Gendered Islamophobia is a Women’s Rights Issue
24-year-old Ghazala Ahmad, a final year student of Mass Communication at Aligarh Muslim University was accepted for the post of an anchor at a Delhi based Hindi news portal. Nearing the end of her job negotiations, the organization realized that she wore a Hijab – a headscarf that covered her hair and is rooted in the religious teachings of the Islamic faith.
“I hope you understand; I can’t allow myself to do this otherwise they will shut my news outlet.” said the person on the other side.
This issue evoked a social media stir, deeming it a targeted attack on the Muslim identity.
“I was very calm on the call but inside me, I kept screaming; ‘what has my religious identity got to do with a job?’. Why can’t I observe my faith at my workplace? This is big propaganda to stop Muslims from asserting their identities in this nation in any way” wrote Ghazala on her Twitter handle.
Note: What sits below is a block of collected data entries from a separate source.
Relaxed structures from a DFT study of the aqueous cleavage of the Ga-Sb bond of Ga(OH)2(H2O)-SbH2 (a cluster model of GaSb) by H3PO4; 3 further explicit waters

They can include metastable forms and fragments. Learned potentials proposed many of the starting structures.

The reactants' complex (1 Ga, 15 H, 10 O, 1 P and 1 Sb atoms, singlet), relaxed in B3LYP-D4 in a continuum of water:
28
pbc="F F F"
O -0.016 1.085 1.018
Ga -1.646 0.978 -0.096
O -1.088 2.181 -1.41
O -1.269 -0.754 -0.977
Sb -3.843 0.898 1.309
O 3.319 0.413 -2.582
P 1.9 0.479 -1.847
O 2.196 0.737 -0.386
O 1.223 1.762 -2.494
O 1.079 -0.751 -2.141
O 2.618 -1.388 1.27
O -1.363 -2.589 0.915
O 0.268 -1.076 2.52
H 0.844 1.011 0.492
H -1.798 2.412 -2.027
H -0.366 -0.796 -1.435
H -1.312 -1.508 -0.311
H -4.771 0.78 -0.134
H -3.954 2.613 1.284
H 3.274 0.157 -3.52
H 0.028 0.34 1.687
H 0.292 1.949 -2.112
H 2.539 -0.619 0.65
H 3.434 -1.233 1.769
H -2.263 -2.641 1.274
H -0.835 -2.12 1.606
H 1.191 -1.259 2.189
H 0.316 -1.062 3.488

The products' complex (1 Ga, 15 H, 10 O, 1 P and 1 Sb atoms, singlet), relaxed in B3LYP-D4 in a continuum of water:
28
pbc="F F F"
O 2.921 0.429 0.475
Ga 1.199 0.674 1.021
O 0.417 2.334 0.886
O 1.061 0.316 2.928
Sb 0.788 1.685 -2.806
O -1.914 -1.552 1.299
P -1.181 -1.223 0.039
O -1.107 -2.496 -0.878
O -1.934 -0.156 -0.842
O 0.273 -0.746 0.258
O -0.627 -1.438 3.601
O 0.263 -2.31 -3.09
O -2.182 2.138 0.306
H 3.487 1.175 0.723
H 0.727 2.787 0.084
H 0.916 1.102 3.48
H 0.38 -0.413 3.228
H -0.489 0.92 -3.664
H 1.602 2.063 -4.275
H 0.65 -1.418 -3.148
H -0.563 -2.41 -1.728
H -2.077 0.749 -0.389
H -1.139 -1.555 2.749
H 1.648 0.201 -2.674
H 1.026 -2.91 -3.079
H -0.203 -2.293 3.775
H -2.705 2.086 1.12
H -1.235 2.261 0.6

An intermediate (1 Ga, 15 H, 10 O, 1 P and 1 Sb atoms, singlet), relaxed in B3LYP-D4 in a continuum of water:
28
pbc="F F F"
O 1.405 1.147 -0.066
Ga 0.611 -0.337 -1.073
O -0.847 0.437 -1.983
O -0.228 2.703 1.264
Sb 2.476 -1.871 -2.062
O -2.668 -0.273 1.145
P -1.951 -1.48 0.404
O -2.487 -1.461 -1.096
O -2.295 -2.751 1.08
O -0.438 -1.156 0.334
O 1.469 -2.015 2.149
O 3.113 0.087 1.613
O -2.295 1.929 -0.3
H 2.104 0.805 0.579
H -0.669 0.627 -2.916
H 0.006 3.64 1.177
H -1.054 2.585 0.734
H 2.805 -0.717 -3.295
H 1.325 -2.664 -3.063
H 0.785 1.756 0.452
H -2.026 -0.754 -1.637
H -2.589 0.602 0.659
H 0.712 -1.762 1.574
H 1.115 -2.009 3.051
H 2.586 -0.718 1.86
H 3.894 -0.252 1.148
H -3.053 2.398 -0.678
H -1.804 1.504 -1.057

An intermediate (1 Ga, 15 H, 10 O, 1 P and 1 Sb atoms, singlet), relaxed in B3LYP-D4 in a continuum of water:
28
pbc="F F F"
O 0.805 -2.505 -0.131
Ga 1.358 -0.773 0.203
O 3.11 -0.323 -0.196
O 3.049 2.343 -0.59
Sb 0.833 -0.031 2.702
O 0.699 2.616 -1.641
P -0.338 1.528 -1.17
O -1.058 1.904 0.084
O 0.386 0.165 -1.082
O -1.287 1.447 -2.426
O -2.945 -0.545 -2.223
O -1.868 -2.283 -0.405
O -2.209 -0.2 1.48
H -0.89 -2.451 -0.324
H 3.734 -0.613 0.487
H 3.142 1.368 -0.401
H 3.111 2.78 0.274
H 2.234 0.161 3.621
H -0.04 -1.114 3.64
H 1.621 2.539 -1.209
H 0.052 1.429 2.962
H -2.134 -0.959 0.865
H -3.783 -0.276 -1.816
H 1.063 -3.12 0.572
H -2.547 -1.193 -1.588
H -1.972 0.697 -2.357
H -2.3 -3.145 -0.314
H -1.826 0.556 0.982
Relaxed structures from a DFT study of these cases:
- a bilayer of α-In2Se3 (fourfold side down) on α-In2Se3 (fourfold side up) in AcBbA BcCaB stacking; under a vertical pressure of 1 GPa, sites lettered from the bottom, anions in capitals
- a bilayer of α-In2Se3 (fourfold side down) on α-In2Se3 (fourfold side up) midway between AcBbA BcCaB and AcBbA CaAbC stacking; under a vertical pressure of 1 GPa, sites lettered from the bottom, anions in capitals
- a bilayer of α-In2Se3 (fourfold side down) on α-In2Se3 (fourfold side up) in AcBbA AbBcA stacking; under a vertical pressure of 1 GPa, sites lettered from the bottom, anions in capitals
- a bilayer of α-In2Se3 (fourfold side down) on α-In2Se3 (fourfold side up) sliding from AcBbA BcCaB to AcBbA CaAbC stacking; under a vertical pressure of 1 GPa, sites lettered from the bottom, anions in capitals
- a bilayer of α-In2Se3 (fourfold side down) on α-In2Se3 (fourfold side up) with its upper layer shifted 5/12 of the cell's long diagonal from AcBbA AbBcA stacking; under a vertical pressure of 1 GPa, sites lettered from the bottom, anions in capitals

They can include metastable forms, forms that only their symmetry keeps from distorting, and reference structures, such as a clean host or a free molecule. Many lattices were held, and may come from another functional.

A free-standing sheet (4 In and 6 Se atoms), relaxed in r2SCAN+rVV10 under a vertical pressure of 1 GPa:
10
Lattice="3.4881 -2.0138 0 3.4881 2.0138 0 0 0 31" pbc="T T F"
Se 0 0 6.941
In 4.651 0 8.244
Se 2.325 0 9.918
In 2.325 0 12.42
Se 0 0 13.656
Se 0 0 17.344
In 2.325 0 18.58
Se 2.325 0 21.082
In 4.651 0 22.756
Se 0 0 24.059

A free-standing sheet (4 In and 6 Se atoms), relaxed in r2SCAN+rVV10 with the layers' lateral shift held under a vertical pressure of 1 GPa:
10
Lattice="3.4881 -2.0138 0 3.4881 2.0138 0 0 0 31" pbc="T T F"
Se 0.966 0 7.561
In 5.668 0 8.851
Se 2.876 0 10.718
In 1.045 0 12.639
Se 5.723 0 13.914
Se 1.122 0 16.848
In 3.447 0 18.079
Se 3.506 0 20.58
In 5.846 0 22.253
Se 1.194 0 23.557

A free-standing sheet (4 In and 6 Se atoms), relaxed in r2SCAN+rVV10 under a vertical pressure of 1 GPa:
10
Lattice="3.4881 -2.0138 0 3.4881 2.0138 0 0 0 31" pbc="T T F"
Se 0 0 7.313
In 4.651 0 8.617
Se 2.325 0 10.29
In 2.325 0 12.791
Se 0 0 14.024
Se 2.325 0 16.977
In 4.651 0 18.208
Se 4.651 0 20.71
In 0 0 22.383
Se 2.325 0 23.687

A free-standing sheet (4 In and 6 Se atoms), relaxed in r2SCAN+rVV10 with the layers' lateral shift held under a vertical pressure of 1 GPa:
10
Lattice="3.4881 -2.0138 0 3.4881 2.0138 0 0 0 31" pbc="T T F"
Se 6.887 0 7.296
In 4.558 0 8.6
Se 2.275 0 10.276
In 2.443 0 12.772
Se 0.114 0 14.005
Se 2.782 0 16.996
In 5.108 0 18.228
Se 5.288 0 20.724
In 0.68 0 22.4
Se 3 0 23.703

A free-standing sheet (4 In and 6 Se atoms), relaxed in r2SCAN+rVV10 with the layers' lateral shift held under a vertical pressure of 1 GPa:
10
Lattice="3.4881 -2.0138 0 3.4881 2.0138 0 0 0 31" pbc="T T F"
Se 6.96 0 7.247
In 4.633 0 8.55
Se 2.312 0 10.224
In 2.352 0 12.726
Se 0.021 0 13.959
Se 3.509 0 17.041
In 5.84 0 18.274
Se 5.8 0 20.776
In 1.145 0 22.45
Se 3.472 0 23.753

A free-standing sheet (4 In and 6 Se atoms), relaxed in rev-vdW-DF2 under a vertical pressure of 1 GPa:
10
Lattice="3.5131 -2.0283 0 3.5131 2.0283 0 0 0 31" pbc="T T F"
Se 0 0 6.909
In 4.684 0 8.234
Se 2.342 0 9.903
In 2.342 0 12.434
Se 0 0 13.693
Se 0 0 17.307
In 2.342 0 18.566
Se 2.342 0 21.097
In 4.684 0 22.766
Se 0 0 24.091

A free-standing sheet (4 In and 6 Se atoms), relaxed in rev-vdW-DF2 with the layers' lateral shift held under a vertical pressure of 1 GPa:
10
Lattice="3.5131 -2.0283 0 3.5131 2.0283 0 0 0 31" pbc="T T F"
Se 0.984 0 7.574
In 5.717 0 8.884
Se 2.922 0 10.76
In 1.03 0 12.665
Se 5.743 0 13.971
Se 1.115 0 16.776
In 3.456 0 18.028
Se 3.538 0 20.56
In 5.9 0 22.226
Se 1.214 0 23.554

A free-standing sheet (4 In and 6 Se atoms), relaxed in rev-vdW-DF2 under a vertical pressure of 1 GPa:
10
Lattice="3.5131 -2.0283 0 3.5131 2.0283 0 0 0 31" pbc="T T F"
Se 0 0 7.295
In 4.684 0 8.62
Se 2.342 0 10.289
In 2.342 0 12.819
Se 0 0 14.076
Se 2.342 0 16.926
In 4.684 0 18.181
Se 4.684 0 20.711
In 0 0 22.379
Se 2.342 0 23.704

A free-standing sheet (4 In and 6 Se atoms), relaxed in rev-vdW-DF2 with the layers' lateral shift held under a vertical pressure of 1 GPa:
10
Lattice="3.5131 -2.0283 0 3.5131 2.0283 0 0 0 31" pbc="T T F"
Se 6.929 0 7.284
In 4.582 0 8.609
Se 2.285 0 10.28
In 2.472 0 12.804
Se 0.126 0 14.062
Se 2.789 0 16.941
In 5.132 0 18.196
Se 5.334 0 20.719
In 0.695 0 22.39
Se 3.03 0 23.715

A free-standing sheet (4 In and 6 Se atoms), relaxed in rev-vdW-DF2 with the layers' lateral shift held under a vertical pressure of 1 GPa:
10
Lattice="3.5131 -2.0283 0 3.5131 2.0283 0 0 0 31" pbc="T T F"
Se 7.006 0 7.227
In 4.662 0 8.552
Se 2.325 0 10.221
In 2.376 0 12.751
Se 0.026 0 14.009
Se 3.539 0 16.991
In 5.889 0 18.249
Se 5.838 0 20.779
In 1.149 0 22.448
Se 3.493 0 23.773

A free-standing sheet (4 In and 6 Se atoms), relaxed in optB86b-vdW under a vertical pressure of 1 GPa:
10
Lattice="3.505 -2.0236 0 3.505 2.0236 0 0 0 31" pbc="T T F"
Se 0 0 6.908
In 4.673 0 8.236
Se 2.337 0 9.905
In 2.337 0 12.433
Se 0 0 13.696
Se 0 0 17.304
In 2.337 0 18.567
Se 2.337 0 21.095
In 4.673 0 22.764
Se 0 0 24.092

A free-standing sheet (4 In and 6 Se atoms), relaxed in optB86b-vdW with the layers' lateral shift held under a vertical pressure of 1 GPa:
10
Lattice="3.505 -2.0236 0 3.505 2.0236 0 0 0 31" pbc="T T F"
Se 0.985 0 7.574
In 5.705 0 8.887
Se 2.925 0 10.761
In 1.02 0 12.657
Se 5.721 0 13.968
Se 1.107 0 16.776
In 3.443 0 18.031
Se 3.533 0 20.56
In 5.89 0 22.227
Se 1.214 0 23.558

A free-standing sheet (4 In and 6 Se atoms), relaxed in optB86b-vdW under a vertical pressure of 1 GPa:
10
Lattice="3.505 -2.0236 0 3.505 2.0236 0 0 0 31" pbc="T T F"
Se 0 0 7.291
In 4.673 0 8.619
Se 2.337 0 10.288
In 2.337 0 12.815
Se 0 0 14.077
Se 2.337 0 16.926
In 4.673 0 18.184
Se 4.673 0 20.712
In 0 0 22.38
Se 2.337 0 23.708

A free-standing sheet (4 In and 6 Se atoms), relaxed in optB86b-vdW with the layers' lateral shift held under a vertical pressure of 1 GPa:
10
Lattice="3.505 -2.0236 0 3.505 2.0236 0 0 0 31" pbc="T T F"
Se 6.911 0 7.281
In 4.57 0 8.609
Se 2.277 0 10.28
In 2.47 0 12.801
Se 0.129 0 14.063
Se 2.761 0 16.941
In 5.097 0 18.2
Se 5.334 0 20.717
In 0.711 0 22.39
Se 3.039 0 23.718

A free-standing sheet (4 In and 6 Se atoms), relaxed in optB86b-vdW with the layers' lateral shift held under a vertical pressure of 1 GPa:
10
Lattice="3.505 -2.0236 0 3.505 2.0236 0 0 0 31" pbc="T T F"
Se 6.987 0 7.224
In 4.649 0 8.551
Se 2.318 0 10.221
In 2.374 0 12.748
Se 0.029 0 14.009
Se 3.534 0 16.991
In 5.879 0 18.252
Se 5.823 0 20.779
In 1.144 0 22.449
Se 3.482 0 23.776

A free-standing sheet (4 In and 6 Se atoms), relaxed in LDA under a vertical pressure of 1 GPa:
10
Lattice="3.4482 -1.9908 0 3.4482 1.9908 0 0 0 31" pbc="T T F"
Se 0 0 7.06
In 4.598 0 8.365
Se 2.299 0 9.998
In 2.299 0 12.489
Se 0 0 13.73
Se 0 0 17.27
In 2.299 0 18.511
Se 2.299 0 21.002
In 4.598 0 22.635
Se 0 0 23.94

A free-standing sheet (4 In and 6 Se atoms), relaxed in LDA with the layers' lateral shift held under a vertical pressure of 1 GPa:
10
Lattice="3.4482 -1.9908 0 3.4482 1.9908 0 0 0 31" pbc="T T F"
Se 0.976 0 7.759
In 5.614 0 9.046
Se 2.908 0 10.883
In 0.985 0 12.724
Se 5.608 0 14.022
Se 1.091 0 16.715
In 3.39 0 17.948
Se 3.474 0 20.444
In 5.793 0 22.073
Se 1.193 0 23.385

A free-standing sheet (4 In and 6 Se atoms), relaxed in LDA under a vertical pressure of 1 GPa:
10
Lattice="3.4482 -1.9908 0 3.4482 1.9908 0 0 0 31" pbc="T T F"
Se 0 0 7.463
In 4.598 0 8.768
Se 2.299 0 10.401
In 2.299 0 12.892
Se 0 0 14.133
Se 2.299 0 16.869
In 4.598 0 18.108
Se 4.598 0 20.599
In 0 0 22.232
Se 2.299 0 23.537

A free-standing sheet (4 In and 6 Se atoms), relaxed in LDA with the layers' lateral shift held under a vertical pressure of 1 GPa:
10
Lattice="3.4482 -1.9908 0 3.4482 1.9908 0 0 0 31" pbc="T T F"
Se 6.81 0 7.437
In 4.507 0 8.742
Se 2.245 0 10.377
In 2.416 0 12.863
Se 0.113 0 14.106
Se 2.769 0 16.896
In 5.071 0 18.136
Se 5.22 0 20.623
In 0.656 0 22.258
Se 2.95 0 23.563

A free-standing sheet (4 In and 6 Se atoms), relaxed in LDA with the layers' lateral shift held under a vertical pressure of 1 GPa:
10
Lattice="3.4482 -1.9908 0 3.4482 1.9908 0 0 0 31" pbc="T T F"
Se 6.876 0 7.392
In 4.575 0 8.697
Se 2.281 0 10.33
In 2.333 0 12.821
Se 0.027 0 14.062
Se 3.475 0 16.938
In 5.781 0 18.179
Se 5.729 0 20.67
In 1.127 0 22.303
Se 3.428 0 23.608

A free-standing sheet (4 In and 6 Se atoms), relaxed in r2SCAN+rVV10 with the layers' lateral shift held under a vertical pressure of 1 GPa:
10
Lattice="3.4881 -2.0138 0 3.4881 2.0138 0 0 0 31" pbc="T T F"
Se 3.451 1.879 7.249
In 4.61 -0.143 8.552
Se 2.296 -0.081 10.231
In 2.382 0.182 12.719
Se 3.538 -1.837 13.953
Se 3.538 0.326 17.047
In 5.87 0.322 18.281
Se 5.784 0.584 20.769
In 1.122 0.646 22.448
Se 3.451 0.639 23.751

Ghazala’s rejection is part of a growing trend in India, where Muslims who ‘appear’ to be tied to their faith are denied opportunities. The headscarf for women or the skullcap and beard for men have long been considered as signifiers for not just Muslims, but also to indicate ‘terrorists and anti-nationals’ as has been attempted by Bollywood over the decades. To add to this, the Prime Minister’s remarks on ‘identify them with their clothes’ is an indication of how widely spread and accepted these notions have become in recent times.
Visibly looking and asserting an identity is a constitutional right enshrined in the Constitution.
Article 25 of the Indian Constitution gives freedom of conscience and free profession, practice and propagation of religion.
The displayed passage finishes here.